Leaders on the local, state and national level reacted quickly and vocally Tuesday in publicly denouncing the Trump administration’s decision to dissolve the Deferred Action for Childhood Arrivals (DACA) program in six months.

United States Attorney General Jeff Sessions made the announcement during a press conference that day, saying the Obama administration immigration policy– which, for five years, has allowed certain illegal immigrants who entered the US as minors to receive eligibility for a work permit and a renewable two-year period of deferred action from deportation– was implemented unilaterally to controversy and legal concern after Congress rejected multiple proposals to extend similar benefits to “this same group of illegal aliens.”

“In other words, the [Obama] executive branch, through DACA, deliberately sought to achieve what the legislative branch specifically refused to authorize on multiple occasions,” Sessions said. “Such an open-ended circumvention of immigration laws was an unconstitutional exercise of authority by the executive branch.”

One local elected official who was particularly critical of the decision is Long Beach 7th District Councilmember Roberto Uranga, who said “this president is the one we expected to have: without political experience, without concern for the poor and underserved, without filters and without the rule of law.”

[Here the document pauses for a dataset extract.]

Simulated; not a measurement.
{"formula": "V3Ni", "space_group": "Pm-3n", "property": "phonon-limited electrical resistivity", "method": {"name": "An attempt at harmonic phonons and their coupling to the electrons by linear response in r²SCAN, without spin–orbit coupling, and then at the Boltzmann equation, whose result our own script scales to the converged plasma energy", "program": "dft", "known_error": "In our tests it gave 0.35 to 1.6 times the measured resistivities of 37 compounds, and typically 0.85 times."}, "notes": ["Spin fluctuations are left out, and if they are strong here they would add to the resistivity."], "caution": "Some of these results are doubtful; see the notes after them.", "structure": {"cell": {"a": 4.641}, "sites": [["V", "6c", 0.25, 0, 0.5], ["Ni", "2a", 0, 0, 0]], "relaxed_in": "r²SCAN", "starting_structure": "a calculated one from the Materials Project"}, "values": {"resistivity_300K_microohm_cm": null}, "ground_state": {"method": "r²SCAN", "program": "dft", "energy_above_hull_meV_per_atom": 0, "magnetic_order": "antiferromagnetic"}, "notes_on_the_results": {"notes": ["No value is given. The ground state has moments, which a run in PBEsol didn't keep, and this calculation is of the crystal without them.", "The run's numbers follow all the same. They may be far off.", "The DFT code relaxed the crystal again in r²SCAN, where its volume is 0.4% smaller. Linear response gave its harmonic phonons and their coupling to the electrons, on a mesh that stands for a supercell 14 Å wide. The electrons' smearing of 0.4 eV, with which the phonons were calculated, can hide a weak charge-density wave. For the sums over the Fermi surface, the phonons and their coupling were interpolated onto a much denser mesh.", "By the Boltzmann equation, phonons give a perfect crystal 99.0 μΩ cm at 300 K.", "Carriers, in r²SCAN: a plasma energy of 2.88 eV, 1.09 states per eV per atom at the Fermi level, and a root mean square speed of 0.19 × 10⁶ m/s.", "Scattering: λ = 0.82, and λ_tr = 0.83 with each collision counted by how much it turns the current. Half of λ_tr comes from phonons under 24.7 meV. The lifetime, by Drude's formula, is 5.98 fs.", "In μΩ cm, the resistivity is 1207 λ_tr over the square of the plasma energy in eV, times 0.92 for how fully 300 K excites the phonons, and times 0.89 for the rest: the current favours the states that scatter least, and the bands change within kT of the Fermi level. With only the temperature and the phonons' excitation changed, as in Ziman's formula, it rises by 0.390% per K at 300 K, and falls to 9.47 μΩ cm at 77 K, where that formula errs high. Half of the resistivity at 77 K comes from phonons under 22.7 meV.", "The mean free path, weighted by the current, is 1.88 nm. That is so short that a real crystal's resistivity would begin to saturate, below this value. A square wire 8 nm wide along an edge of the cubic cell would have 116 μΩ cm, if its walls scatter every electron diffusely. Wires in other directions may differ: in our two tests on cubic metals, they gave up to 7% more in NiAl, and about twice as much in ReO₃.", "By Drude's formula, the resistivity is scaled from the plasma energy on the Fermi surface's mesh to the converged one. The mean free path isn't scaled, and its change with the mesh isn't given. With an eighth of the points on the mesh for the Fermi surface, the resistivity comes out 1% lower, and the wire's differs by 1%. The density of states on the mesh for the Fermi surface is 6% above the converged one, so λ is probably about as much too high. The figure that is given for the states at the Fermi level is the converged one, and not the mesh's. The phonons' own mesh wasn't refined. The phonons were calculated directly at none of the wavevectors that would double the primitive cell, so an instability there could be missed.", "The remaining notes are on the crystal's structure and ground state.", "DFT often gives a metal weak moments that the real one lacks, so this one's may not be real."]}, "run_times": {"this_property": ["r²SCAN single point, 2 runs (8 atoms): 4 s (5×5×5 k-mesh) and 6 s (864 k-points) on 4 vCPUs (AMD EPYC).", "r²SCAN relaxation (8 atoms, 500 k-points, 6 steps): 9 s on 4 vCPUs (AMD EPYC).", "r²SCAN DFPT electron–phonon coupling with its ground state, Boltzmann resistivity and Eliashberg equations (8 atoms, 6×6×6 k-mesh, 3×3×3 q-mesh, 18×18×18 fine k- and q-mesh): 8.0 min on 16 vCPUs (AMD EPYC).", "Together these used 2.2 vCPU-hours."]}}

Uranga lambasted Trump for having pardoned a convicted racial profiler and implicitly giving voice to outliers such as the Ku Klux Klan and neo Nazis before generalizing about the youth, often referred to as Dreamers, who have benefited from DACA.

“We have a president who can rescind DACA and characterize its 800,000 participants as criminals– subject to deportation– use public funds to build a wall and still profess to be a compassionate president,” Uranga wrote in a statement released Tuesday night. “A crime is being committed against people of color and the poor. It is a shame when public-policy issues such as those the president fights to defeat become political platforms to keep his political base strong. It is a travesty, it is shameless and it is devoid of honor. I, unequivocally, denounce the president’s actions and call for people to continue the resistance needed to right the wrongs perpetrated by the Trump presidency.”

Long Beach Mayor Robert Garcia, who, at age 5, immigrated to the US from Peru, also released a statement Tuesday– as well as on Aug. 31, when it became apparent that Trump would likely repeal DACA– saying that the city will remain one that welcomes and supports all people.

“The DACA program has allowed young people who came to our country as children to work, advance their education and start small businesses,” the mayor wrote. “By ending the DACA program, we are denying young people the same opportunity that I received when I immigrated to the United States. We are denying talented young people the chance to contribute to our nation. We made these Dreamers a promise, and if the president breaks that promise, we will do everything we can to continue to support them. I urge members of Congress to pass legislation that protects the thousands of hardworking DACA beneficiaries that make our economy and communities stronger.”

One of those congressmembers– Alan Lowenthal, the Representative for California’s 47th District– said ending DACA is simply un-American, adding that the US would be exiling 800,000 young adults and children from the only country many of them have ever known, to unfamiliar countries.

“Their life is here and, for the most part, always has been,” Lowenthal wrote in a statement released Tuesday morning. “They are Americans in all but their birth certificates.”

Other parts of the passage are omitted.